Task requirements: In the discussion of hash columns and views for food data, what quantity of "fat" does the "sausage roll" example give for the latest spreadsheet?

Document excerpt:
- - -
You don't need to do this in a table. Create a view instead, and add the hash column there. This will save you from duplicating or denormalizing your data. If performance is a concern (though it probably isn't, unless you have 10s of millions of foods), you may be able to utilize a materialized view also, to persist the calculated hash value.

Cons

  • We are denormalising our data, which will result in a wide table with a large number of NULLs.
  • Due to denormalisation, we'll also have more duplicated data (e.g. a change in name will mean a new row that will have the same nutrient values as the one above it).

Yea, again, don't do this to your tables. Normalization in the tables is good, otherwise you can run into the aforementioned problems. Denormalization in views is acceptable though, since views don't actually store the original data. They just show a manipulation based on the original data.

4
  • Thanks @J.D., I can see how this would help with identifying changes, but how will it help when it comes to inserting a new food, nutrient, allergen, and/or diet version? I.E. If the hash of the row in the view is different to the one I'm importing, I know there has been a change, but without comparing each value, I won't know which underlying table I need to insert new records into. With a single table, I only have to know there has been a change and the insertion of a single row will cover it. I hope this make sense.
    – Check12
    Nov 20, 2023 at 16:32
  • @Check12 "how will it help when it comes to inserting a new food" - No different than if you used a table. You have to identify what's not in your table either way. You can accomplish this with an outer join to identify what foods are new. You can do the same to a view. Alternatively you can just insert everything, and if the food exists already, it'll error out (if keyed properly). If you chose this methodology, you can also do it through a view, as views are also insertable (which push the inserts down into the base table).
    – J.D.
    Nov 20, 2023 at 19:02
  • Thanks again, @J.D.. Imagine we have a record in food_versions that has a food_id of "1" and a name of "sausage roll" with a related food_nutrient that has a nutrient_id of "fat" and quantity of "21". In the latest spreadsheet, food with id "1" still exists, but its recipe has changed and its "fat" quantity is now "19". The hashes of the row in the view and spreadsheet don't match, so we know we need to insert something, but how do we know we need to insert a new row into food_nutrients to reflect the updated fat? As a reminder, we never delete or update. All changes are tracked with insert.
    – Check12
    Nov 20, 2023 at 21:38
  • @Check12 Knowing you only insert & looking closer at your schema, then what you should probably do is have a separate hash for each set of attributes (one hash field for each table essentially) and compare those hashes to the data provided to you, again, only comparing the relevant fields from that source data when comparing hashes. Then you'll know which types of data changed (e.g. the nutrients, or the allergens, or the diets) and ergo know which table(s) needs to be inserted into. You probably don't even need views to accomplish that then, rather just a "generated column" in each instead.
    – J.D.
- - -
Data provided:
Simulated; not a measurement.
{"formula": "Ti3IrS8", "space_group": "R-3m", "property": "optical response and colour of a metal", "method": {"name": "r²SCAN+rVV10", "program": "dft", "known_error": "In our tests on 21 metals, its reflectance near 633 nm missed the measured one by 4 percentage points in the median, but by 19 to 28 in copper, TiN and AuAl₂, and in an earlier test by 38 in VN."}, "notes": ["The spectrum is that of independent particles, without local fields or spin–orbit coupling. The free electrons' damping isn't calculated, but taken as 0.1 eV. The transitions between bands are smeared by 0.1 eV, and their lifetimes, which would smooth peaks and dips, are left out.", "A reflectance is a flat surface's at normal incidence, and the colour is that of its mirror reflection in daylight. They and ε are means over polarisations. The film is free-standing and has that mean ε, and the sunlight is AM1.5G. The sphere is far smaller than the wavelength, and a value for a range is a mean over photon energy. The dip is the lowest clear local minimum from 390 to 750 nm, and its place is only rough.", "Local fields would change ε most for light polarised perpendicular to its layers.", "The lowest plasmon is taken as the first energy at which ε₁ rises through zero with an ε₂ under 2, or under 5 if that zero is sharp. The strongest peak of energy loss can lie far higher."], "structure": {"cell": {"a": 6.677, "c": 18.01}, "sites": [["Ti", "9d", 0.5, 0, 0.5], ["Ir", "3b", 0, 0, 0.5], ["S", "6c", 0, 0, 0.2468], ["S", "18h", 0.1653, 0.8347, 0.5803]], "relaxed_in": "r²SCAN+rVV10", "starting_structure": "a calculated one from the Alexandria database"}, "values": {"unscreened_plasma_energy_of_free_electrons_eV": 2.52, "least_unscreened_plasma_energy_over_polarisations_eV": 0.33, "polarisation_of_plasmon_and_onset": "across c", "lowest_plasmon_eV": 7.45, "interband_onset_eV": null, "reflectance_percent": {"450 nm": 31, "550 nm": 37, "633 nm": 31, "650 nm": 30}, "permittivity_at_633_nm": {"ε1": 8.6, "ε2": 6.6}, "dip_in_reflectance": {"wavelength_nm": 410, "reflectance_percent": 27}, "interband_ε2": {"0.5 eV": 1.6, "0.75 eV": 8.0, "1 eV": 12, "1.25 eV": 6.4, "1.5 eV": 7.5, "2 eV": 6.9, "3 eV": 5.5, "5 eV": 9.4}, "colour_CIELAB": {"L*": 66, "a*": -6, "b*": 6, "C*": 9}, "sunlight_absorbed_by_an_opaque_piece_percent": 65, "daylight_through_a_10_nm_film_percent": 43, "width_of_hyperbolic_range_eV": 0.27, "absorption_of_a_small_sphere_in_water_um2_per_um3": {"400 to 700 nm": 12, "700 to 1350 nm": 6.5}, "mean_interband_ε2_from_800_to_2500_nm": 7.5}, "ground_state": {"method": "r²SCAN+rVV10", "program": "dft", "energy_above_hull_meV_per_atom": 86, "magnetic_order": "none"}, "notes_on_the_results": {"notes": ["The free electrons' plasma energy is 2.52 eV (3.1 across c and 0.3 along c). The plasmon is given for light polarised across c, where the crystal conducts best. That polarisation's ε₁ first rises through zero at 0.65 eV, but with an ε₂ of 9.6 that is too damped to count as a plasmon. The lowest zero that is sharp, or has little loss, is the plasmon at 7.45 eV. By axis, the lowest plasmons are: 7.45 eV (a zero at 0.65 eV is too damped) across c and none under 8 eV along c.", "Up to 8 eV, the mean ε₂ of the transitions between bands has local peaks of 12 at 1.0 eV, 8.2 at 1.6 eV, 9.8 at 2.3 eV and 12 at 4.6 eV. For light polarised across c, the ε₂ of the transitions between bands is already over 1 at 0.3 eV, the lowest energy that is looked at, so no onset is given. A clear window, in which it stays under 1 just above the plasmon, is looked for only where the plasmon lies under 5 eV.", "At 633 nm, depending on the polarisation, it reflects 34% across c and 26% along c, a contrast of 8 points.", "Between 0.5 and 5 eV, a small sphere of it in water absorbs with its most prominent peak at 2.80 eV, where its cross-section for each volume is 17 μm² per μm³ and ε is 4.4 + 7.0i for the polarisation that absorbs most. By 5 eV that cross-section has risen further, to 47. The sphere's plasmon needs ε₁ near −3.5 and a small ε₂.", "From 0.3 eV, the lowest energy that is looked at, to 0.57 eV the crystal is hyperbolic: ε₁ is negative for one polarisation and positive for another, and in both larger in size than ε₂. The loss matters least at 0.44 eV, where ε is −34 + 14i across c and 10 + 0.29i along c. Its upper end is set by the negative ε₁, and just beyond it ε is −7.9 + 8.0i across c.", "The remaining notes are on the crystal's structure and ground state.", "The crystal's relaxation began in space group C2/m with 12 atoms in the primitive cell, and ended within 0.03 Å of the higher symmetry of space group R-3m.", "Spin–orbit coupling takes the ground state's density of states at the Fermi level from 0.47 to 0.57 per eV per atom."]}, "run_times": {"this_property": ["r²SCAN+rVV10 single point with independent-particle optics (12 atoms, 288 k-points, 139 bands, k·p interpolation between the k-points): 49 s on 16 vCPUs (AMD EPYC)."]}}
- - -
Task response: "19"